Western people believe that the individual is most important. Western culture is characterized by individual freedom, individual rights and equality, but those noble democratic values have often been twisted to serve the self-centered interests of individuals at the expense of other individuals. Family relationships are just seen as a personal contract, rather than an unbreakable bond between the parents and the children. The significance of parents for the development of the child is considered of less importance. So, western democracies have established more of a peer culture.
In the East there is still the concept that the individual is a part of and therefore subject to the family. Respect for parents and elders is inherent in the family tradition, even though individualism with its negative consequences is taking more and more root in Eastern societies.

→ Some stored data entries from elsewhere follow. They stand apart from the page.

Zn8S3Se2Te3 in Pm, substitutional P impurity at the Se site (site 2 of 2), on 1 of 4 sublattice sites by AM05 (remark: doubtful: it includes the strain energy of another functional's geometry) => substitution energy 1.51 eV
Pt4PdZn5 in P4/mmm, (110)-oriented surface, 8.0 Å thin film by HISS => work function 4.55 eV
BeCdHgTe3 in Cm, (010)-oriented surface, 6.5 Å thin film by PBEsol => ionization energy 5.17 eV
CaY2In9 in P4/mmm, Sn substituting for In (site 1 of 4), 1 in 18 by HSE06 => density of states within about 0.4 eV of the Fermi energy 0.411 states/eV per atom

Simulation summary

At the r2SCAN level, rhombohedral SnSb₂S₂Te₂ (space group No. 166) shows a density of states N(E) averaged over approximately EF ± 0.2 eV of 0.142 states/eV per atom.
According to vdW-DF-C09, a two-dimensional crystal of rhombohedral GeBi₂SeTe₃ (space group No. 160) (2-layer-thick film) (remark: doubtful: the k-mesh, or the interpolation on it, may be too coarse) has a density of states N(E) averaged over approximately EF ± 0.2 eV of 0.271 states/eV per atom.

compound  method  remark  result
non-crystalline SiO2-Y2O3-Al2O3-B2O3 (13.2 mol% Y2O3, 6.3 mol% Al2O3 and 6.3 mol% B2O3, balance SiO2)  r²SCAN+rVV10  a learned potential made the glass  density 3.018 g/cm³; Young's modulus 76.0 GPa; mean coordination of the cations 4.50; mean bond length 1.840 Å; formation energy -3.13 eV/atom
non-crystalline Sb40Se38S22  r²SCAN+rVV10  a learned potential made the glass  density 4.764 g/cm³; Young's modulus 17.7 GPa; mean coordination 2.52; mean bond length 2.588 Å; formation energy -0.199 eV/atom
a-Co40Fe29B26Ta5  r²SCAN  a learned potential made the glass  density 8.560 g/cm³; mean coordination 12.1; mean bond length 2.418 Å; formation energy -0.0256 eV/atom
non-crystalline B2O3-Al2O3-SiO2 (33.6 mol% B2O3 and 22.7 mol% Al2O3, balance SiO2)  r²SCAN+rVV10  a learned potential made the glass  density 2.240 g/cm³; Young's modulus 60.1 GPa; mean coordination of the cations 3.66; mean bond length 1.585 Å; formation energy -2.82 eV/atom
amorphous Si20Ge15S65  a learned potential  -  density 2.000 g/cm³; number density 32.24 atoms/nm³; mean coordination 2.684
non-crystalline Se82In11Sn7  r²SCAN+rVV10  a learned potential made the glass  density 4.796 g/cm³; Young's modulus 19.5 GPa; mean coordination 2.61; mean bond length 2.531 Å; formation energy -0.155 eV/atom
amorphous Ni54Fe31B15  r²SCAN  a learned potential made the glass  density 8.127 g/cm³; mean coordination 12.1; mean bond length 2.439 Å; formation energy -0.0179 eV/atom
amorphous Ti91Si9 oxide  r²SCAN+rVV10  a learned potential made the glass  density 3.774 g/cm³; Young's modulus 127 GPa; mean coordination of the cations 5.50; mean bond length 1.915 Å; formation energy -3.25 eV/atom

Calculated properties

[r2SCAN+rVV10 with HSE06 band edges] cubic ScPdSb(100)/tetragonal PrOI(001) (remark: 4f levels left out): valence offset (film less substrate) = 3.51 eV, conduction offset (film less substrate) = -0.410 eV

Q: What does DFT-PBEsol give for monoclinic P4PdZn (space group Pc) (-3% uniaxial strain along [001])?
A: The maximum distance from P to its first-shell neighbors is 2.408 Å and the average transverse strain is 0.793 %.

Q: What does TPSS give for tetragonal Hf2N3Ti (space group I4/mmm)?
A: The DOS within ~0.2 eV of E_F is 0.335 states/eV per atom.

Q: What does rSCAN give for cubic AsAu4In (space group F-43m) (remark: doubtful)?
A: The DOS within ~0.2 eV of E_F is 0.352 states/eV per atom.

Task: estimate the PBEsol0 result for beta-ClHfN.
Answer: computed electronic band gap 3.9 eV
Experiment gives ClHfN (R-3m) a band gap of 3.5 eV (β, indirect, approximate).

DFT results

1. Ni5Pt3CoFe3 [Pmm2, orthorhombic], (001) biaxial strain, ε∥ = +3%, ε⊥ = 0: PW91 density of states within about 0.4 eV of the Fermi energy 0.882 states/eV per atom, spin polarization near the Fermi level -54.27 %, largest atomic spin magnetic moment 3.046 μ_B
2. strontium titanate [Imma, orthorhombic]: HSE06 theoretical bandgap energy 3.29 eV [measured: SrTiO3 (Pm-3m): band gap = 3.2 eV (298 K)]
3. CuGeO2 [P4/nmm], at 5 GPa: GGA-PBE relative volume variation -5.925 %
4. ReMo3S4Se4 [Pm, monoclinic], -2.4% (001) biaxial strain: r2SCAN+D3(BJ) density of states within about 0.4 eV of the Fermi energy 0.212 states/eV per atom, elastic strain energy 15.17 meV/atom, mean in-plane stress σ∥ (positive = tensile) -5.478 GPa
5. SnFe4Si3 [R3, rhombohedral], uniaxial strain ∥ [0001]: +1%: GGA-PBE length of lattice vector a 6.463 Å, unit-cell parameter c 8.339 Å, ρ 7.042 g cm⁻³, ⟨dNN⟩ 2.346 Å, smallest first-neighbour distance of tin 2.537 Å, distance from Sn to its farthest first-shell neighbor 2.905 Å
6. Mg3SeTe2 [P3m1, trigonal]: GGA-PBEsol formation enthalpy -0.94 eV atom⁻¹
7. yttrium trialuminide [Fm-3m, cubic]: SevenNet-0 (machine-learned potential) atomic volume 19.1 Å^3/atom
8. ZrSSe, freestanding sheet, constrained to the PtSSe lattice: GGA-PBEsol theoretical bandgap energy 0.31 eV
9. HgPbS2 [P-4m2, tetragonal]: GGA-PBE formation enthalpy -0.23 eV atom⁻¹
10. Ni4MnLiO8 [I-4m2, tetragonal]: PBE+U formation enthalpy -1.29 eV atom⁻¹
11. Mg2SSe [P3m1, trigonal], under 2 GPa pressure: BLYP CBM effective mass 0.23 m_e
12. Sn3TiS8 [R-3m, rhombohedral]: SevenNet-0 (machine-learned potential) formation enthalpy -0.62 eV atom⁻¹
13. AlFeLa2O6 [Fm-3m, cubic]: r2SCAN+rVV10 total magnetic moment per atom 0.50 μ_B/atom
14. CuAu-ordered GaInP2 [P-4m2, tetragonal]: PBE+D3 (remark: doubtful: it includes the strain energy of another functional's geometry) formation enthalpy -0.33 eV atom⁻¹
15. ZnCoTe2 [R3m, rhombohedral]: GGA-PBEsol total magnetic moment per atom 0.38 μ_B/atom
16. SnHfS3Se [P3m1, trigonal], +2.4% uniaxial deformation along [1-100], cell otherwise fixed: GW (G₀W₀@LDA) theoretical bandgap energy 1.04 eV
17. LiZnAuSn [F-43m]: LDA atomic volume 16.7 Å^3/atom
18. Al2PAs [R3m, rhombohedral], under 2 GPa pressure: GGA-PBE hole effective mass (harmonic mean over directions) 0.287 m_e
19. ZnMnV [Ama2, orthorhombic]: RPBE atomic volume 13.4 Å^3/atom
20. Al3InN4 [P3m1, trigonal]: r²SCAN hole effective mass (harmonic mean over directions) 0.761 m_e
21. Ni3Pt3CoMn [P-4m2, tetragonal]: PET-OMat-S (machine-learned potential) (remark: without LO-TO splitting) maximum zone-center phonon frequency (no LO-TO splitting) 238 cm-1
22. Al2CdSe2Te2 [C2, monoclinic], -1.5% (001) biaxial strain: GGA-PBEsol atomic volume 28.0 Å^3/atom
23. Sr2RuFeO6 [P4/mmm]: GGA-PBEsol total magnetic moment per atom 0.47 μ_B/atom
24. Cu [Fm-3m]: GGA-PBE density of states within about 0.2 eV of the Fermi energy 0.298 states/eV per atom, mean Fermi velocity ⟨vF⟩ 10.91 10⁵ m/s
25. ZrHfSi2O8 [C222, orthorhombic], constrained to the HfZrTi2O8 lattice: GGA-PBE (remark: doubtful) hole effective mass (harmonic mean over directions) 6.748 m_e
26. GaLiF4 [R-3m, rhombohedral]: LDA theoretical lowest direct bandgap 4.494 eV
27. CuBa2S3 [P-6, hexagonal]: GGA-PBEsol density of states within about 0.2 eV of the Fermi energy 0.973 states/eV per atom
28. Mo2Hf2CN [Cmmm, orthorhombic]: GGA-PBEsol formation enthalpy -0.73 eV atom⁻¹
29. L21 SnFe2V: WC (remark: not the ground state) total magnetic moment per atom 0.23 μ_B/atom
30. Zr3HfO8 [P4/mmm], at 3 GPa: PET-OMAD-S+D3(BJ) (machine-learned potential) atomic volume 10.5 Å^3/atom
31. GaZrSrSb [Amm2, orthorhombic]: RPBE (remark: doubtful: it includes the strain energy of another functional's geometry) formation enthalpy -0.41 eV atom⁻¹
32. Zn2Au [Fm-3m, cubic]: GGA-PBEsol ρ 10.12 g cm⁻³, ⟨dNN⟩ 2.595 Å, length of lattice vector a 5.992 Å, average nearest-neighbor distance at the 4-coordinate Zn site 2.595 Å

Calculated properties

HgSe [P3221, #154], -2.25% axial strain along [1-100] at fixed cross-section by HSE06 -> average distance from each atom to its closest neighbor 2.489 Å, minimum first-shell coordination distance d_min of Se 2.489 Å, maximum first-shell bond length around selenium 2.491 Å
AgInSTe [Cc, #9] by HSE06 -> ΔE_f -0.47 eV atom⁻¹
CoCu8 [I4/mmm, #139] by PET-OMat-S (machine-learned potential) -> lowest optical phonon frequency at Γ (imaginary shown as negative) 145.9 cm-1
Ti5CuAl4 [P4/mmm, #123] by PBEsol -> electronic DOS in a window of about ±0.2 eV centered on the Fermi energy 0.848 states/eV per atom, polycrystalline shear modulus in the Voigt-Reuss-Hill approximation 68.91 GPa, Young's modulus E in the Hill approximation 174.4 GPa, second-order elastic constant C11 198.3 GPa, second-order elastic constant C12 72.30 GPa, second-order elastic constant C13 99.62 GPa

First-principles data

Ti2NbGa4 [I4/mmm] by r²SCAN → wavelength at the reflectance minimum 420 nm, reflectance at the dip minimum 42 %
trigonal Ni<sub>2</sub>ZnAl<sub>2</sub> [No. 164] by r²SCAN → wavelength at the reflectance minimum 420 nm, reflectance at the dip minimum 38 %
Sc2MgIn3 [Cmmm] by r²SCAN → wavelength at the reflectance minimum 700 nm, reflectance at the dip minimum 53 %
orthorhombic Ti<sub>4</sub>Ru<sub>3</sub>Cu [No. 47] by r²SCAN → wavelength at the reflectance minimum 660 nm, reflectance at the dip minimum 52 %
monoclinic Mg<sub>8</sub>Ni<sub>2</sub>Rh [No. 12] by r²SCAN → wavelength at the reflectance minimum 580 nm, reflectance at the dip minimum 54 %
monoclinic NiPSe<sub>4</sub> [No. 12] by r²SCAN+rVV10 → wavelength at the reflectance minimum 550 nm, reflectance at the dip minimum 39 %
cubic YPt<sub>4</sub>Ag [No. 216] by r²SCAN → wavelength at the reflectance minimum 530 nm, reflectance at the dip minimum 54 %
tetragonal ZrRu<sub>2</sub>Si<sub>2</sub> [No. 139] by r²SCAN → wavelength at the reflectance minimum 500 nm, reflectance at the dip minimum 41 %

For family to become the vehicle for rapprochement we have to acknowledge the value of family. The core human values, or in economic terminology the human capital, is created and passed on in the family. Parents are the carrier and primary mediator of these values. Therefore, the value and importance of the parents for the development of children must be put back into the public consciousness.
The UPF and its founders, Dr. Rev. Sun Myung Moon and Dr. Hak Ja Han Moon, are contributing to this very important topic by proposing a visionary understanding of the family. Family is not only the fundamental unit of society.
The family is associated with the highest form of love, with life itself and with lineage, the passing on of love and life. So family is the heart of culture. The parent-child relationship is the core axis, and the stability of a family depends on the quality of the relationships of the parents. Family is, therefore, the fundamental school for the individual to learn the basics of life – to grow in personality, to be responsible for oneself and others. Seen from that perspective, family relationships fail not because of lack of knowledge and skills but because of the immaturity and the inability of adults to build trusting and stable relationships.
Parents are the role model for the child, for good and for evil. The parent-child relationship is vital for the development of a child, as documented by research. So a family can only develop when the parents themselves invest in growing into full human maturity and developing their relationship. If the relationship falls apart, the family falls apart and declines.
The family is not only the problem: the family is also the solution. Many people believe that their problems are a result of circumstances, lack of freedom and opportunities, lack of knowledge, and so on. However, our human problems are relationship problems. It is not enough to think only about our own happiness. We cannot really be happy when our parents, brothers, sisters and friends are sad. Mistrust, envy and self-centeredness have divided the family. Therefore trust and living for the sake of the other can bring the family together again.
Sustainable solutions can only be found if we understand the basic human problems, the dynamics of our relationships and the dynamics of love. If we want to have peace, we have to be peaceful. If we want to have human development we have to invest again and again in the relationship between parents and children between countries, between cultures and between East and West. Peace and human development starts in the family.
Because family has a universal meaning, family is the primary vehicle for cultural rapprochement. The UPF therefore encourages intercultural marriages to foster intercultural understanding and prosperity. These intercultural and international marriages are a very practical way to facilitate rapprochement between East and West.
To conclude, I want to share a small experience myself. What I’ve learned in my own family is that family relationships won’t function simply by business principles. I confess that I often had to change my own concepts and thoughts about my wife and children of family. A family doesn´t thrive on management principles but on the logic of love.